- _Task details_
The response must consist of the lines below from the one with "point defect V_Ru" through the one with "surface, 6.8 Å", exactly as they appear and with both ends kept.

<<<<

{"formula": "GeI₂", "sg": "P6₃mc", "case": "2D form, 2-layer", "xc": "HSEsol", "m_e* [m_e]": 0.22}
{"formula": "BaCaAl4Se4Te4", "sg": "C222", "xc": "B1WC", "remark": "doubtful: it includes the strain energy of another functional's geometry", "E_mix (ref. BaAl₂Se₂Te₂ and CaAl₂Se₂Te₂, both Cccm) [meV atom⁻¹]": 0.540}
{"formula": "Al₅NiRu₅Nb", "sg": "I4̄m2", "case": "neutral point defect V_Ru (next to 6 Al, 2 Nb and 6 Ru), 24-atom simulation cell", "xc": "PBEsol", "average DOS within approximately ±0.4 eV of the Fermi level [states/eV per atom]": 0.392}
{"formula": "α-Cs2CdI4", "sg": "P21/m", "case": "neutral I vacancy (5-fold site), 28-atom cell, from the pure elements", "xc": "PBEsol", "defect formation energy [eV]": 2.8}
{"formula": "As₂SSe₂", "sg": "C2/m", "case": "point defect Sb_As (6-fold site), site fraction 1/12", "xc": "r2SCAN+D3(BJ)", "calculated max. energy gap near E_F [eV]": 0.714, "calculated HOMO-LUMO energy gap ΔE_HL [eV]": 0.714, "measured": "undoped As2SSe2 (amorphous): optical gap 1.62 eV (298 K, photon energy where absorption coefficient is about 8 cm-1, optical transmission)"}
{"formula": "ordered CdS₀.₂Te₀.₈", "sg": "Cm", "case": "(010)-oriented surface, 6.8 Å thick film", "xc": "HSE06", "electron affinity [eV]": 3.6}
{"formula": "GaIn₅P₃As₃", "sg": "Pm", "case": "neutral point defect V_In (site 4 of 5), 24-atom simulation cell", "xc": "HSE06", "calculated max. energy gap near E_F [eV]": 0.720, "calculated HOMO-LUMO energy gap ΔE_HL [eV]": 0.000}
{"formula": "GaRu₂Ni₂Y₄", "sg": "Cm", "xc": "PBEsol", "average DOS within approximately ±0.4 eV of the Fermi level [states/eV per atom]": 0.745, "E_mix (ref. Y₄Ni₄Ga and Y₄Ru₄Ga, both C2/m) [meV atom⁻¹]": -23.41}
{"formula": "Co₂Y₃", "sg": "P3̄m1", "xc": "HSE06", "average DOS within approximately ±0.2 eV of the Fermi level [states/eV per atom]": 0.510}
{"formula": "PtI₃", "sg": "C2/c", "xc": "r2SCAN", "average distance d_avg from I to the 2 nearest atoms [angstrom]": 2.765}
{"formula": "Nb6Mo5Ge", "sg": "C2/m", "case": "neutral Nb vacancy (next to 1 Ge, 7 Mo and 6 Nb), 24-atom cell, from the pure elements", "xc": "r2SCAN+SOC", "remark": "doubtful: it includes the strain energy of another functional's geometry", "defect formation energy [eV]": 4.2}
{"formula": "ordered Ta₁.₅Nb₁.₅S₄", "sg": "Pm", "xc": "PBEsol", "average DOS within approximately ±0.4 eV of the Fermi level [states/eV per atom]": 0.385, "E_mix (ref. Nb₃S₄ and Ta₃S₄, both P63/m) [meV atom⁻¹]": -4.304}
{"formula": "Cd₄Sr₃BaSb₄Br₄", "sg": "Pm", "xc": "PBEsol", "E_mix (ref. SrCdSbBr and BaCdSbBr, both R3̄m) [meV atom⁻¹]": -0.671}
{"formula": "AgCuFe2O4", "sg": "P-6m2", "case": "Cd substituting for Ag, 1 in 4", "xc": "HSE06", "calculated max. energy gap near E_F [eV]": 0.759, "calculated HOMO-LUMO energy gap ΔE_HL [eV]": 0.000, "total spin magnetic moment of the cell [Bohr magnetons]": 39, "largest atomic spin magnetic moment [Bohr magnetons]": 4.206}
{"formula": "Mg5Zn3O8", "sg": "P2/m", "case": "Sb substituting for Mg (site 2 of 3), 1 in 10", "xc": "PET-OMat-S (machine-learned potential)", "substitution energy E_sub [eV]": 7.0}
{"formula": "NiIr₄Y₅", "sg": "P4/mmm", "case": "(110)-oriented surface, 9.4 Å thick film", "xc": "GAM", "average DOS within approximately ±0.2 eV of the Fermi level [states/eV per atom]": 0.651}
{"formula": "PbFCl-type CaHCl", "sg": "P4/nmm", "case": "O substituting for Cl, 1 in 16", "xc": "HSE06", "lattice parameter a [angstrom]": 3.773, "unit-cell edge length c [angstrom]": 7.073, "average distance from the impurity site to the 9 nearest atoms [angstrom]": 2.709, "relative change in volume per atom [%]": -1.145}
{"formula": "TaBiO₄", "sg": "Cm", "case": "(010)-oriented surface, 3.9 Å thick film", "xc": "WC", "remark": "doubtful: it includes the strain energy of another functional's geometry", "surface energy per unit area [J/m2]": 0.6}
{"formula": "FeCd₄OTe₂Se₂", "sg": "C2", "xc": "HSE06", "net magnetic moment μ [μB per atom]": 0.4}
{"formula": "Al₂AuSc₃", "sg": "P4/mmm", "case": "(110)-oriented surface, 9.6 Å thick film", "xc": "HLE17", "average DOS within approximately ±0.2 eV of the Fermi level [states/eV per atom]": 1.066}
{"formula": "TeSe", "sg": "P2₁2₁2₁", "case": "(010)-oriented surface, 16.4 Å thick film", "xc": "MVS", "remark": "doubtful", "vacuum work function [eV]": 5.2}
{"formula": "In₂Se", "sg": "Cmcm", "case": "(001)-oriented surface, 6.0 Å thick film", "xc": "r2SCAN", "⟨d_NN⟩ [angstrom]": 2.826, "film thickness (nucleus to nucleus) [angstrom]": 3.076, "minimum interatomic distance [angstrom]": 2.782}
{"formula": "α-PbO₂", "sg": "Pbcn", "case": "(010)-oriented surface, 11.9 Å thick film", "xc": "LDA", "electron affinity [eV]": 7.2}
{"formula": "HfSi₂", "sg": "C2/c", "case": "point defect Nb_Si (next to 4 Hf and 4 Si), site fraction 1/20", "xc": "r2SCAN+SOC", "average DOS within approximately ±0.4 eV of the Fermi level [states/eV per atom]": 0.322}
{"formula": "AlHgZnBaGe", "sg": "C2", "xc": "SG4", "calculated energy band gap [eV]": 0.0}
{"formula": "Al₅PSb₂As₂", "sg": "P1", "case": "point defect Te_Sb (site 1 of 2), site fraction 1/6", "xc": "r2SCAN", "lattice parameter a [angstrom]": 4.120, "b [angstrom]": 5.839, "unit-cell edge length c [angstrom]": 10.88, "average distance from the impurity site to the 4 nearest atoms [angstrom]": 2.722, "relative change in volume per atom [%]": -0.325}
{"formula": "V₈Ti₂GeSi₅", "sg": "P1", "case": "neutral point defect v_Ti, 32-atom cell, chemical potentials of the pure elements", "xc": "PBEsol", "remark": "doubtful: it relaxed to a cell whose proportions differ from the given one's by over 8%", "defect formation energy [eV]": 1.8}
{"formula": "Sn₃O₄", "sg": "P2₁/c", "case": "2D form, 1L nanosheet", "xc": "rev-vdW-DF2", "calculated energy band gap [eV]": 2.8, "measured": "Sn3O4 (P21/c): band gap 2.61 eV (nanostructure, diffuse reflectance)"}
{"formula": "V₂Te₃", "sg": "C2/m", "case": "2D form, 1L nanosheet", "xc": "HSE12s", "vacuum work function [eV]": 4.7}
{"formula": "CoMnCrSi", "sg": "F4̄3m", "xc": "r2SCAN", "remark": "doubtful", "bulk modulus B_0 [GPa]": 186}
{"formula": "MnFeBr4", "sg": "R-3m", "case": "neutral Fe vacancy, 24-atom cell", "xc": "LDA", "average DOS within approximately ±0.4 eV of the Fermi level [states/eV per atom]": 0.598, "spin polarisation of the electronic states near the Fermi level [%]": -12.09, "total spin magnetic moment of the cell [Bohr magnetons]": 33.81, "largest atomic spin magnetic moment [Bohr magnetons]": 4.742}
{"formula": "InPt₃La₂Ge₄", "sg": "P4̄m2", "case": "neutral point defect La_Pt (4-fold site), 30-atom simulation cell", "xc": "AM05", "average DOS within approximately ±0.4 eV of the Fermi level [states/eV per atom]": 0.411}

>>>>

- _Your solution_
{"formula": "Al₅NiRu₅Nb", "sg": "I4̄m2", "case": "neutral point defect V_Ru (next to 6 Al, 2 Nb and 6 Ru), 24-atom simulation cell", "xc": "PBEsol", "average DOS within approximately ±0.4 eV of the Fermi level [states/eV per atom]": 0.392}
{"formula": "α-Cs2CdI4", "sg": "P21/m", "case": "neutral I vacancy (5-fold site), 28-atom cell, from the pure elements", "xc": "PBEsol", "defect formation energy [eV]": 2.8}
{"formula": "As₂SSe₂", "sg": "C2/m", "case": "point defect Sb_As (6-fold site), site fraction 1/12", "xc": "r2SCAN+D3(BJ)", "calculated max. energy gap near E_F [eV]": 0.714, "calculated HOMO-LUMO energy gap ΔE_HL [eV]": 0.714, "measured": "undoped As2SSe2 (amorphous): optical gap 1.62 eV (298 K, photon energy where absorption coefficient is about 8 cm-1, optical transmission)"}
{"formula": "ordered CdS₀.₂Te₀.₈", "sg": "Cm", "case": "(010)-oriented surface, 6.8 Å thick film", "xc": "HSE06", "electron affinity [eV]": 3.6}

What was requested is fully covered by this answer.